Article published: Tuesday, March 2nd 2010
MULE spoke to Alex Halligan, one of the founders of the first modern-day Unemployed Workers’ Union, in Salford. The phenomenon is now sweeping the country, 80 years after the Battle of Bexley Square.
MULE: Why was the UWU set up?
AH: We are suffering from an epidemic of unemployment and places like Salford are hit hardest at times like this. We were involved in Salford Unemployed and Community Workers Centre which does great work to help unemployed people, but because of the way they are funded, can’t engage in anything that could be seen as controversial political activism. Unions don’t do as much as they should do either; if you don’t have a job you can’t hold office in a trade union.

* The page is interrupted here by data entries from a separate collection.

Computed values

Formula, Symmetry, System, Functional, Result
trigonal Ag₂CeAs₂ (silver cerium arsenide), "P3̄m1, No. 164", "(101̄0) in-plane biaxial strain of -1.5%, no out-of-plane cell relaxation", DFT-PBE, "energy relative to the unstrained cell 6.060 meV/atom; mean in-plane stress, positive in tension -2.811 GPa"
Ti2CN, Pmmn, "+1.6% uniaxial strain along [010], other dimensions held", PET-OMat-S (machine-learned potential), "energy relative to the unstrained cell 3.841 meV/atom; uniaxial stress, positive in tension 7.472 GPa"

Calculated properties

With r2SCAN+rVV10, we obtain for C14H8N2O6U in P-1 a conduction-band effective mass at 23° from [011] of 10 m_0 and an electron effective mass in a direction tilted 18 degrees from the a axis of 32 m_0.

Calculations on Kurrol's salt (NaPO3) in P21/c with r2SCAN meta-GGA yield a m_e* along b of 0.52 m_0, a m_e* (⊥ bc) of 0.53 m_0 and a m_e* along c of 0.54 m_0.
Formula, Functional, Remark, Reaction threshold energy from thermochemistry at 0 K [eV]
gas-phase dissociative electron attachment e⁻ + BCl2(NEt2) → BCl2⁻ + NEt2, ωB97M-V//ωB97X-D3(BJ), not checked against measurements, 3.99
Calculated properties

Q: What does r2SCAN meta-GGA give for the random-alloy phase of LiNb₀.₃₇₅Ta₀.₆₂₅O₃ (R3c)?
A: The mean nearest neighbour distances (Nb–O) is 2.00 Å and the mean nearest neighbour distances (Ta–O) is 1.99 Å.

Task: estimate the r2SCAN+rVV10 with HSE06 band edges result for Se on the Sn site in orthorhombic tin monoselenide (Pnma) (remark: further charges may be stable).
Answer: transition level above valence band (0/-2) 0.67 eV and transition level below conduction band (0/-2) 0.38 eV

Q: What does r2SCAN+rVV10 with HSE06 band edges give for a W vacancy defect in ordered WSe₀.₅S₁.₅ (Pm) (1b position, fractional coordinates 0.49, 0.5, 1.0, optimal growth conditions for forming the defect) (remark: further charges may be stable)?
A: The formation energy with Fermi level at valence band top (charge -4) is 8.65 eV.

Q: What does HSE06 hybrid DFT give for Cu diffusing interstitially in gallium(III) oxide (Ga₂O₃) (C2/m) (β-phase, q=+2, unpaired electrons: 1)?
A: The migration barrier (along [0 1 0]) is 0.29 eV.

Task: estimate the r2SCAN with HSE06 band edges result for Zn-site Al in As₃LaZn₃ (Pnma) (4c site at fractional coordinates (0.05, 0.25, 0.77), growth optimized for forming this defect) (remark: further charges may be stable).
Answer: formation energy with Fermi level in mid gap 0.22 eV

Q: What does r2SCAN+rVV10 with HSE06 band edges give for interstitial S in SiS2 (P21/c)?
A: The unpaired electrons (charge +1) is 1, the unpaired electrons (charge 0) is 0.00 and the unpaired electrons (charge -2) is 0.00.

Task: estimate the r2SCAN+rVV10 with HSE06 band edges result for P-site N in P₄Sr₃ (Fdd2) (16b position, fractional coordinates 0.09, 0.17, 0.99, optimal growth conditions for forming the defect).
Answer: formation energy with Fermi level at valence band top (charge +2) 1.20 eV, formation energy with Fermi level at valence band top (charge +1) 1.27 eV and formation energy with Fermi level at valence band top (charge 0) 1.73 eV

Q: What does r2SCAN with HSE06 band edges give for O-site Cl in B₅O₁₂Tm₃ (Pmna) (4h position, fractional coordinates 0, 0.24, 0.93, optimal growth conditions for forming this defect)?
A: The formation energy with Fermi level at valence band top (charge +1) is -1.18 eV and the formation energy with Fermi level at valence band top (charge -1) is 10.62 eV.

Within HSE, Pb2Cd2HgSe5 (Cm) is found to have a mean distance between the mercury site and the 4 closest atoms of 2.676 Å. Within HSE, Cd3Hg3SSe5 (Cm) is found to have a mean distance between the mercury site and the 4 closest atoms of 2.669 Å. ordered Cd0.625Hg0.375S0.875Te0.125 (Cm) was studied in HSE, where its mean distance between the mercury site and the 4 closest atoms equals 2.597 Å. Within GGA-PBEsol, ordered Mg0.5Hg0.5Te0.125S0.125Se0.75 (Cm) is found to have a mean distance between the mercury site and the 4 closest atoms of 2.657 Å.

Calculated properties

Formula & Symmetry & System & Method & Result & measured \\
\hline
ZnZr8N4 & I4/m & (210) surface & r2SCAN & E_surf 1.88 J m-2 & - \\
La16Pd15GeSb32 & I-42m & (101) face & r²SCAN+rVV10 & E_surf 0.97 J m-2 & - \\
hcp Co & P63/mmc & (0001) surface & r2SCAN & r2SCAN E_ads(CO2, molecular) -0.07 eV & - \\
Y4Ti3GeO14 & R-3m & - & r2SCAN & computed VBM–CBM gap 3.24 eV & - \\
Pt15AgB16 & Cm & - & LDA & G 72 GPa; Young's modulus 196 GPa & - \\
ordered In0.875Al0.125As & F-43m & - & the study of doping limits (r²SCAN, against HSE06's band edges) & n-type dopability limit below the conduction-band minimum (CBM) -1.07 eV; EF − EV at the p-type doping limit -0.41 eV & - \\
Li4Pr3Ge4 & Immm & (110) face & r2SCAN & electron work function 2.63 eV & - \\
TmRuSi & Pnma & - & r2SCAN & V/N 17.2 Å3/atom & - \\
Mn4FeAl5 & P4/mmm & - & r2SCAN & surface energy γ of the lowest-energy face in its most stable termination 1.70 J m-2; work function ϕ of the energetically favoured termination of the easiest-to-form crystal face 4.32 eV & - \\
BaSm2Se4 & Pnma & - & r²SCAN+rVV10 & formation energy -2.31 eV per atom & - \\
cubic aluminum phosphide & - & - & HSE06 & computed smallest direct band-gap energy Eg,dir 4.21 eV & smallest direct gap = 3.62 eV (zincblende, 300 K, excitonic gap, photoluminescence) \\
Ti6PtZn & Pm-3 & - & r2SCAN & compression modulus 138 GPa & - \\
BiCu8Ga7O16 & P1 & - & r2SCAN & V/N 12.3 Å3/atom & - \\
Hf3Ir4Al8 & Fm-3m & - & HSE06 & computed VBM–CBM gap 0.00 eV & - \\
NbMo & Pm-3m & (110) face, slab: large & r2SCAN & Ead of C using r²SCAN 0.76 eV; Ead of O using r²SCAN -2.19 eV; carbon adsorption energy minus oxygen adsorption energy with the r2SCAN meta-GGA functional 2.95 eV & - \\
strontium aluminate & R-3m & - & r²SCAN+U ΔSCF, scaled to measurement & est. first 4f-to-5d transition energy of Ce(III) in absorption 2.19 eV & - \\
Cs3PrO3 & C2/m & (11-1) face & r2SCAN & E_surf 0.23 J m-2 & - \\
Y2GeO2 & I4/mmm & - & r²SCAN+rVV10 & compression modulus 74 GPa & - \\
CsTlO2 & R-3m & (10-14) face, against: GaAs & r²SCAN+rVV10 & depth of the valence band maximum below the vacuum level in semilocal DFT 3.98 eV; semi-local DFT electron affinity (EA) 2.56 eV & - \\
α-Ti & P63/mmc & - & r2SCAN & compression modulus 118 GPa & bulk modulus = 108.4 GPa (α) \\
Li3CuFe2O6 & C2/m & - & r2SCAN & G 77 GPa; Young's modulus 193 GPa & - \\
MgCd3S4 & P-43m & - & HSE06 & computed VBM–CBM gap 2.66 eV & - \\
Y4AgS2 & R-3m & - & r2SCAN & net magnetic moment μ 0.00 μB per atom & - \\
Cd3ZnTe4 & I-42m & - & the study of doping limits (r²SCAN, against HSE06's band edges) & n-type dopability limit below the conduction-band minimum (CBM) -0.25 eV; EF − EV at the p-type doping limit -0.32 eV & - \\
Zr12Sn3RuO32 & R3m & - & r2SCAN & compression modulus 226 GPa & - \\
GeSi2O6 & C2 & - & PBE0 & computed smallest direct band-gap energy Eg,dir 7.76 eV; calculated density 3.12 g/cc; E_compound − E_competing phases 18 meV/atom & - \\
TaMo & Cmmm & - & r²SCAN+rVV10 & V/N 16.6 Å3/atom & - \\
Nb6RhAu & Pm-3 & - & r2SCAN & calculated density 10.23 g/cc; E_compound − E_competing phases 2 meV/atom; E_coh per atom 6.15 eV per atom; D(EF) 0.87 per eV per atom & - \\
MnFeB2 & Amm2 & (111) face & r2SCAN & E_surf 2.30 J m-2 & - \\
Sc5O6 & C2/m & (131) face & r2SCAN & r2SCAN E_ads(CH4, molecular) -0.15 eV & - \\
Cs8Hg7TiH8F48 & Cm & - & r2SCAN & net magnetic moment μ 0.00 μB per atom & - \\
Cu5Au & Cmmm & - & r2SCAN & G 50 GPa; Young's modulus 136 GPa & - \\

First-principles data

Task: estimate the rigid-ion Morse (force field) result for Li2O (Pnma) (+1.2% biaxial strain in the (001) plane).
Answer: volume 7.9 Å³/atom
In the lab, unstrained Li2O (Fm-3m) shows a volume of 8.22 Å³/atom (diffraction).

Q: What does DFT (PBEsol) give for YTlSSe (P6̄m2, No. 187)?
A: The hole mass (harmonic mean over directions) is 0.288 m_e, the shear modulus (Hill average) is 25.72 GPa, the Young's modulus (Hill average) is 65.42 GPa, the elastic constant C11 is 79.96 GPa and the elastic constant C12 is 29.34 GPa.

MULE: What’s the situation now?
AH: We set up the Salford branch in July 2009 and now there are twelve fully functioning branches across the county. Another 25 are on their way. The national office is in Salford and it’s really amazing how fast it’s taken off. Although it’s difficult to coordinate nationally and the groups generally operate autonomously, we’re going to have a national conference soon to bring it all together.
MULE: What do you hope to achieve?
AH: We want to give unemployed people a voice. Fighting the government over attacks on welfare, like the Welfare Reform Bill, is really important. We also want to be a catalyst in forcing the unions to take unemployed workers more seriously. We do lots of practical stuff too, like helping people with tribunals and help finding work.
MULE: Are you working with trade unions at all?
AH: Yes. We regularly support unions when they’re taking industrial action. We go down and show solidarity at the pickets – after all, we can’t be touched by the anti-union legislation. We can have all the flying pickets we want. Anyway, we see our interests as wrapped up with those in work.
MULE: Is it just people on Jobseekers Allowance that you
AH: No. We see pensioners, people on incapacity benefit and students as unemployed too, and we work with them all. We’re setting up campaigns at the moment to work specifically with these kinds of groups.
MULE: Have standards of provision dropped with the privatisation of the benefits services?
AH: There is a fundamental difference between Jobcentres and private companies like Action 4 Employment (A4E). Jobcentres are generally staffed by people who want to help. A4E are just driven by profit. They force people into totally unsuitable jobs.
MULE: Do you see fighting for unemployed workers’ rights as an end in itself or as part of a wider struggle?
AH: I don’t think you can really just look at this within a bubble. We believe in the right to work and this is only really possible if there is a much wider change within society. There has to be a move away from the profit motive.